The most cost effective Control4 solution (for eight zones) would be around £3,245 ex VAT and that's hardware only, at that price it requires an HC250 for control which unless you're under four zones is not advised, so you'd really need an HC800 and that's another £600. You'd also need proffesional installation so it's a lot more expensive. If you did this the iOS interface is fine but the interface is still not as good as Sonos and you'd only have one one source.

No, for a music only solution there really is no better solution than Sonos, there simply isn't a system to compete on user interface and intuitiveness, plus as the OP observes you can build zone by zone if the initial outlay is too great. There are one or two competitors to Sonos but they're much more expensive, certainly nothing cheaper. About the only thing that could be argued for everyday folks (i.e. doesn't need expert installation) would be Apple Airport Express (as zone players) with power amps and control via iOS again. This kind of works but again is not a multi-room system in the sense that you can manage playback in multiple rooms simultaneously. If you need to integrate video then I'd use Control4 for the video system and tie together with Sonos if required, but that's a little off topic.

Every brand has it's moment in the sun and right now that's Sonos, I'm looking forward to the day something better arrives as that will be very, very good. I hear Samsung are gearing up to go after this market but I would be very surprised if they achieve it, their track record with user interface is not brilliant and that's the corner stone of a good multi-room system.

§ **WHAT IS NEEDED**:
According to the text on multi-room music systems, how much would the most cost effective Control4 solution for eight zones cost, hardware only and ex VAT?

§ **INFORMATION SHOWN**:

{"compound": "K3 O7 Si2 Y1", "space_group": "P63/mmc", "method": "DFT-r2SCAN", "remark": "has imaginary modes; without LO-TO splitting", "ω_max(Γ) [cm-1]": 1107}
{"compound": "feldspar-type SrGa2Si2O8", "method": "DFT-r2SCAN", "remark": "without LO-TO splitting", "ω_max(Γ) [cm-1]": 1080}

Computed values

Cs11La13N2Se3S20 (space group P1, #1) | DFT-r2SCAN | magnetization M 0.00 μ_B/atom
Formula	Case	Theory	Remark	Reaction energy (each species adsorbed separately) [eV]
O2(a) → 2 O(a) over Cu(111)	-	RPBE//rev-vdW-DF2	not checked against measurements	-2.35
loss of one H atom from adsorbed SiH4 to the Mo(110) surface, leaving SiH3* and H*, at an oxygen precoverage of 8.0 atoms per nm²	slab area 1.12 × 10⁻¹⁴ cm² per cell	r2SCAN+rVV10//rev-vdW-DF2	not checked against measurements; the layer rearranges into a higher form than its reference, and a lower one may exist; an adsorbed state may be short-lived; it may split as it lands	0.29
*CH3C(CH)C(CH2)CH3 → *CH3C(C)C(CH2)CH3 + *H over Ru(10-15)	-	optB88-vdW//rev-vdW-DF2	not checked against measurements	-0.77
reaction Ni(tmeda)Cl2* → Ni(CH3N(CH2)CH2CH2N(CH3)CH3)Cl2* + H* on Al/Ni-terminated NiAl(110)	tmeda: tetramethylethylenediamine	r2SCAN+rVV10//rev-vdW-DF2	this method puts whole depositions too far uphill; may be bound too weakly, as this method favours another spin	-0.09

==

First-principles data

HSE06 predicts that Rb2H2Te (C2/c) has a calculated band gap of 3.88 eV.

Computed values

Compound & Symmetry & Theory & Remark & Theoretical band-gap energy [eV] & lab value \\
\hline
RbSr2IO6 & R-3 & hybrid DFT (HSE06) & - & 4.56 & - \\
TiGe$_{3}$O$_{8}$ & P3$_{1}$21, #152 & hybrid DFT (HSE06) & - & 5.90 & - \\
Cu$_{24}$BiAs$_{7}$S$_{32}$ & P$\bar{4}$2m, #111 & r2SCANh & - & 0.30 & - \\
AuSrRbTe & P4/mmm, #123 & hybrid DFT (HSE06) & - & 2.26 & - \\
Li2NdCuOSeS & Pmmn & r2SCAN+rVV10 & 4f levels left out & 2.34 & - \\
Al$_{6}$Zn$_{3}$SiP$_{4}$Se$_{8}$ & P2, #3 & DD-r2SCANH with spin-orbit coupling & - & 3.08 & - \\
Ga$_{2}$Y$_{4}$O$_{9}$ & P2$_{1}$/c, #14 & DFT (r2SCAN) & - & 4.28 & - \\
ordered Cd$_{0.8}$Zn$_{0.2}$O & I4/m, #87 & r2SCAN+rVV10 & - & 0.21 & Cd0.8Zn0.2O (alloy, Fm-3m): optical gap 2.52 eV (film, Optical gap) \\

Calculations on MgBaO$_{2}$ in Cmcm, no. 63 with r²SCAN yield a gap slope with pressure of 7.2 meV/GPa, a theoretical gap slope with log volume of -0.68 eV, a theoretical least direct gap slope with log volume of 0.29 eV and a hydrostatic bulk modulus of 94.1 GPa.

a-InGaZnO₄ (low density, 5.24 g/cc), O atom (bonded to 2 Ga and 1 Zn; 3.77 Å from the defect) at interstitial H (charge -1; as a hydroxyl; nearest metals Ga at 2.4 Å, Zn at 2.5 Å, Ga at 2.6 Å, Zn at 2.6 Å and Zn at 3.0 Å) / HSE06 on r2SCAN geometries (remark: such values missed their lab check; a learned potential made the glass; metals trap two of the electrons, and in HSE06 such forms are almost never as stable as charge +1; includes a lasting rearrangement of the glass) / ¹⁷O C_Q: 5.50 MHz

§ **REPLY TO THE TASK**:
Around £3,245.